Do you want an answer to the question of “What can God do?” I’ll point to a hill in Jerusalem where the Son of God died for us; then, I’ll point to an empty tomb where Christians still celebrate Jesus’ resurrection and victory. Advent reminds us that Jesus will return again, and when He does, He will judge evil and eradicate sin. We will never again endure the horror of seeing the innocents suffer.


In the meantime, we believers have work to do.


We must insure the world knows God cares about those who suffer. We must tell the world about a God who suffered for us, who knows suffering both because God the Father saw His Son die, and God the Son suffered death for us, including the fear of death (how else do we explain His prayer in Gethsemane?) and the pain of death on the cross.

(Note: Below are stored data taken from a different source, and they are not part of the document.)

Computed values

r²SCAN+rVV10 run on InOF (space group Pbcm, #57) finished: total magnetic moment per atom = 0.00 μB/atom
r²SCAN+U run on Rb2CoWTe2O12 (space group C2/m) finished: mass of O₂ liberated in step 1 per unit mass of starting material = 0.9 %
r²SCAN run on BaTb₂Ir₆(0001) (space group P-3m1, #164) finished: surface energy per unit area = 0.71 J/m^2
r²SCAN run on GeNb3S6 (space group P63/mcm) finished: volume per atom = 19.8 A^3/atom [measured: volume 19.47 Å³/atom (diffraction)]
r²SCAN+U run on Hf₃W₂(PO₄)₆ (space group R3, #146) finished: theoretical density = 5.03 g/cm3, signed distance to the hull of all other phases (positive above) = 44 meV atom⁻¹
r²SCAN run on Ti₂Mo₄CoAl (space group R-3m, #166) finished: volume per atom = 15.1 A^3/atom
r²SCAN+rVV10 run on BaAg₂Se₂ (space group I4/mmm, #139) finished: modulus of rigidity = 23 GPa, tensile modulus = 61 GPa
r²SCAN run on Hf₂GaAl (space group C2/m, #12) finished: computed bandgap = 0.00 eV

DFT results

Q: What does WC give for Hg substituting for Zn in cubic ZnAu₇ (space group Fm-3m, #225) (on 1 of 4 sublattice sites) (remark: doubtful: it includes the strain energy of another functional's geometry)?
A: The substitution energy is -0.03 eV.

Task: estimate the DFT (LDA) result for tetragonal Ni₂Mo (space group I4/mmm, #139) (remark: doubtful: it includes the strain energy of another functional's geometry).
Answer: E_form -0.02 eV/atom

Q: What does MACE-MPA-0 (machine-learned potential) give for a neutral O vacancy (site 2 of 2) in Ba2RuAlO6 (space group R-3m) (40-atom cell, from the pure elements) (remark: not the ground state)?
A: The energy of formation is 2.94 eV.

Task: estimate the HISS+SOC result for a sheet of monoclinic HfTl₂Se₃ (space group P2₁/m, #11) (layer count 1).
Answer: CBM depth below vacuum 3.19 eV

Task: estimate the hybrid DFT (HSE06) result for Cr4AlTe8 (space group F-43m).
Answer: maximum local spin moment 3.401 μ_B

Task: estimate the DFT-PBEsol result for InGaAl3O8 (space group Cm) (remark: doubtful: the cell and its end members may not have kept one structure).
Answer: energy of mixing ΔE_mix (reference states: Ga₂Al₃O₈ and In₂Al₃O₈, both in space group C2/m) 45.50 meV per atom

Q: What does OFR2 give for Y3Pd2In3 (space group P31m)?
A: The electronic DOS in a window of about ±0.4 eV centered on the Fermi energy is 0.584 states/eV per atom.

Q: What does r2SCAN+rVV10 give for CaMnCl6 (space group C2)?
A: The cell parameter a is 6.464 Å, the b is 11.24 Å and the c lattice constant is 6.066 Å.

Q: What does DFT (r2SCAN) give for monoclinic Zn₆Au₂CaSr₃ (space group Pm, #6)?
A: The ρ is 6.553 g/cm3, the mean nearest-neighbour distance is 2.830 Å, the cell parameter a is 7.660 Å, the b is 4.616 Å, the c lattice constant is 7.806 Å and the β angle of the conventional unit cell is 90.66 degrees.

Task: estimate the hybrid DFT (HSE06) result for a neutral Y vacancy in YTa2N4 (space group Cmcm) (42-atom cell, from the pure elements) (remark: doubtful: it includes the strain energy of another functional's geometry).
Answer: energy of formation 4.42 eV

Task: estimate the optB88-vdW result for the (110) surface of NaPbIrH6 (space group F-43m) (5.2 Å film).
Answer: ionisation energy 5.02 eV

Q: What does DFT (r2SCAN) give for a neutral Al-site vacancy (site 1 of 2) in defect chalcopyrite Al₂CdS₄ (35-atom cell, μi = μi(pure element)) (remark: doubtful: it includes the strain energy of another functional's geometry)?
A: The energy of formation is 6.43 eV.

Task: estimate the hybrid DFT (HSE06) result for a neutral Bi-site vacancy (site 3 of 3) in tetragonal Bi₄Pd₃CaBa₂ (space group P-4m2, #115) (supercell size: 30 atoms).
Answer: electronic DOS in a window of about ±0.4 eV centered on the Fermi energy 0.401 states/eV per atom

Task: estimate the PET-MAD-S 1.6 (machine-learned potential) result for orthorhombic Pd₂Nb₁₀Ti₃Ta (space group Pmmm, #47).
Answer: cell volume per atom 17.3 Å³/atom

Q: What does GAM give for a neutral Mg antisite on the Ca site (17-fold site) in monoclinic In₈Mg₃Ca₃ (space group C2/m, #12) (28-atom cell, μi = μi(pure element)) (remark: doubtful: it includes the strain energy of another functional's geometry)?
A: The energy of formation is 1.18 eV.

Q: What does DD-r2SCANH give for triclinic AlGaZnSe₃Te (space group P1, #1)?
A: The theoretical max. energy gap near EF is 2.974 eV and the theoretical gap between the highest occupied and lowest unoccupied levels is 2.974 eV.

Q: What does r2SCAN+SOC give for the (11-20) surface plane of rhombohedral Sn₂Pd₃Mg₂ (space group R3m, #160) (film thickness 11.2 Å)?
A: The electron work function is 4.30 eV.

Q: What does DFT-PBEsol give for Sb substituting for Te (site 2 of 3) in tetragonal Cd₃SeTe₂ (space group P-4m2, #115) (on 1 of 8 sublattice sites)?
A: The substitution energy is 1.50 eV.

Q: What does DFT (r2SCAN) give for Cu7Zn2 (space group P-62m)?
A: The E_form is -0.02 eV/atom.

Q: What does r2SCAN+rVV10 give for a neutral Pb antisite on the Y site (8-fold site) in hexagonal Pb₃NiY₅ (space group P6₃/mcm, #193) (36-atom cell, μi = μi(pure element))?
A: The energy of formation is 1.35 eV.

Q: What does hybrid DFT (HSE06) give for the (110) surface of Rh3Co7 (space group Amm2) (5.8 Å film)?
A: The theoretical bandgap energy is 0.00 eV.

Q: What does GLLB-SC give for Sn3Si2GeN8 (space group Cm)?
A: The hole effective mass (harmonic mean over directions) is 0.817 m_e.

Q: What does DFT (r2SCAN) give for the (110) surface plane of cubic PbRhZrLi (space group F-43m, #216) (film thickness 6.9 Å)?
A: The mean nearest-neighbour distance is 2.691 Å, the extent of the slab's atomic coordinates along the surface normal is 7.318 Å and the minimum interatomic distance is 2.663 Å.

Q: What does DFT (r2SCAN) give for a neutral Ga-site vacancy in trigonal GaB₂P₂Sb (space group P3m1, #156) (supercell size: 24 atoms)?
A: The mean outward displacement of first-shell atoms from the defect site is -0.158 Å and the largest displacement of a host atom is 0.224 Å.

Task: estimate the DFT (LDA) result for the (100) surface plane of tetragonal AlRh₃ (space group I4/mmm, #139) (film thickness 5.7 Å).
Answer: electron work function 5.00 eV

Task: estimate the hybrid DFT (HSE06) result for the (010) surface plane of monoclinic InZnAgSe₃ (space group Cm, #8) (film thickness 6.2 Å).
Answer: CBM depth below vacuum 4.00 eV

Q: What does DFT (LDA) give for orthorhombic Mn₃Ti₃Sc₂P₄ (space group Pmm2, #25)?
A: The net magnetic moment μ is 0.43 μ_B/atom.

Task: estimate the hybrid DFT (HSE06) result for a neutral Ni antisite on the Ge site in Heusler Ni₂LiGe (space group Fm-3m, #225) (32-atom cell, μi = μi(pure element)) (remark: doubtful: it includes the strain energy of another functional's geometry).
Answer: energy of formation 2.25 eV

Task: estimate the optB88-vdW result for Te substituting for Se (site 1 of 3) in trigonal Sn₂NbS₃Se₃ (space group P3m1, #156) (on 1 of 12 sublattice sites).
Answer: electronic DOS in a window of about ±0.4 eV centered on the Fermi energy 0.262 states/eV per atom

Q: What does HSE12 give for the (010) surface plane of monoclinic Ga₂In₂La₃ (space group C2/m, #12) (film thickness 10.4 Å)?
A: The electronic DOS in a window of about ±0.2 eV centered on the Fermi energy is 0.572 states/eV per atom.

Q: What does hybrid DFT (HSE06) give for the (110) surface plane of tetragonal Na₃BrI₂ (space group I4/mmm, #139) (film thickness 15.7 Å)?
A: The ionisation energy is 6.74 eV.

Q: What does DFT (LDA) give for monoclinic InZnIr₄Sc₈ (space group C2/m, #12) (remark: doubtful: it includes the strain energy of another functional's geometry)?
A: The energy of mixing ΔE_mix (reference states: Sc₄Ir₂In and Sc₄Ir₂Zn, both in space group R-3m) is 7.283 meV per atom.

First-principles data

crystal & space group & system & method & remark & result & expt. \\
\hline
Li2FeNi3O8 & R-3m & - & GGA-PBEsol & doubtful & lattice parameter along the a axis 5.660 Å; c lattice constant 13.77 Å; ρ$_{calc}$ 4.877 g/cm^3; average distance from each atom to its closest neighbor 1.891 Å; mean separation ⟨d⟩ between lithium and its 4 closest neighbors 1.927 Å & - \\
ordered HgS$_{0.5}$Se$_{0.5}$ (11-20) & #156 & slab thickness = 8.7 Å & PBE+D4 & doubtful: it includes the strain energy of another functional's geometry & γ$_{surf}$ 0.3 J/m2 & - \\
ordered Zr$_{0.25}$Ti$_{0.75}$Si$_2$ & #38 & - & GGA-PBE & - & density of electronic states g(E) within roughly 0.4 eV on either side of the Fermi level 0.293 states/eV per atom & - \\
ScCoRh & #74 & - & GGA-PBE & - & density of electronic states g(E) within roughly 0.4 eV on either side of the Fermi level 1.075 states/eV per atom; spin polarization near the Fermi level -22.21 % & - \\
InAs & - & - & GGA-PBEsol & - & volume 28 A^3/atom & volume = 27.79 Å³/atom (diffraction) \\
ilmenite CdTiO3 & R-3 & (10-11) surface, 13.0 Å film & r²SCAN & - & conduction band minimum below the vacuum level 3.1 eV & - \\
CuAuSn & I4/mmm & (001) surface, 19.4 Å film & LDA & - & density of electronic states g(E) within roughly 0.2 eV on either side of the Fermi level 0.436 states/eV per atom & - \\
C54 TiGe$_2$ (001) & - & slab thickness = 11.0 Å & LDA & doubtful: it includes the strain energy of another functional's geometry & γ$_{surf}$ 1.9 J/m2 & - \\
ZrO2 & P42/nmc & N substituting for O, 6.25% N & HSE06@PBE & - & calculated largest eigenvalue gap in the neighborhood of the Fermi level 3.021 eV; calculated energy separation between the highest filled and lowest empty states 1.655 eV; cell spin magnetic moment 1 μB; maximum site-projected spin moment 0.229 μB & undoped ZrO2 (tetragonal, P42/nmc): band gap = 5.8 eV \\
Cs$_3$SnPb$_2$I$_9$ & #164 & - & GGA-PBEsol & doubtful: the cell and its end members may not have kept one structure & ΔH$_{mix}$ relative to CsSnI$_3$ (Pm-3m) and CsPbI$_3$ (Pm-3m) 0.882 meV per atom & - \\
HfSnO4 & - & (010) film, about 7 Å thick ({100} on the underlying tetragonal axes), with Se for the outermost O & optB88-vdW & - & conduction band minimum below the vacuum level 5.5 eV & - \\
ordered In$_{0.5}$Ga$_{0.5}$Sb (010) & #8 & slab thickness = 5.7 Å & GGA-PBEsol & - & average distance from each atom to its closest neighbor 2.950 Å; film thickness measured between the outermost atomic centers 3.607 Å; smallest interatomic separation 2.884 Å & - \\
DFT results

BeZnCdTe3 (Cc)
functional: GGA-PBEsol
conduction-band effective mass: 0.12 m_0

MgLuCuP2 (P3m1)
functional: TASK
conduction-band effective mass: 0.39 m_0

GeN3Cl (P21/m)
functional: r²SCAN
remark: doubtful: it relaxed to a cell whose proportions differ from the given one's by over 8%
conduction-band effective mass: 1.69 m_0

LuCuO2 (P63/mmc)
functional: TM
conduction-band effective mass: 0.65 m_0

HgInI (F-43m)
functional: GGA-PBEsol
conduction-band effective mass: 0.28 m_0

RaPdO3 (P63mc)
functional: r²SCAN
conduction-band effective mass: 1.24 m_0

InGaAlAs3 (Imm2)
functional: LMBJ
conduction-band effective mass: 0.10 m_0

MgCd4Te5 (I-4m2)
functional: r²SCAN
conduction-band effective mass: 0.12 m_0

MgSc2HfO6 (R3)
functional: HSE
conduction-band effective mass: 1.83 m_0

PtCl3I (C2/m)
functional: rVV10
conduction-band effective mass: 0.51 m_0

SnSi5 (I-4m2)
functional: r²SCAN
conduction-band effective mass: 0.28 m_0

MgSn3O4 (Pmm2)
functional: rVV10
conduction-band effective mass: 0.46 m_0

We must also continue to proclaim Jesus’ resurrection, reveal His Spirit, and worship a God worthy of our worship. I believe we must fulfill these tasks through our interactions with society. We must participate in the lives of others, revealing God’s love for us to them and showing them His love for them. Every person in our lives will live eternally. We must love them in spite of their flaws and faults, even if we must risk revealing our own flaws and faults.


As we worship today, and we leave to go into the world, I’ll remind you of one of the most powerful phrases we find in the Psalms: “Even though I walk through the valley of the shadow of death, I will fear no evil, for you are with me” (Psalm 23:4). Yes, evil still exists, but it does so only in its death throes. God has already conquered evil through the death and resurrection of His Son. In the culmination of Advent, Jesus will return, bringing evil’s final end and the new creation’s glorious beginning.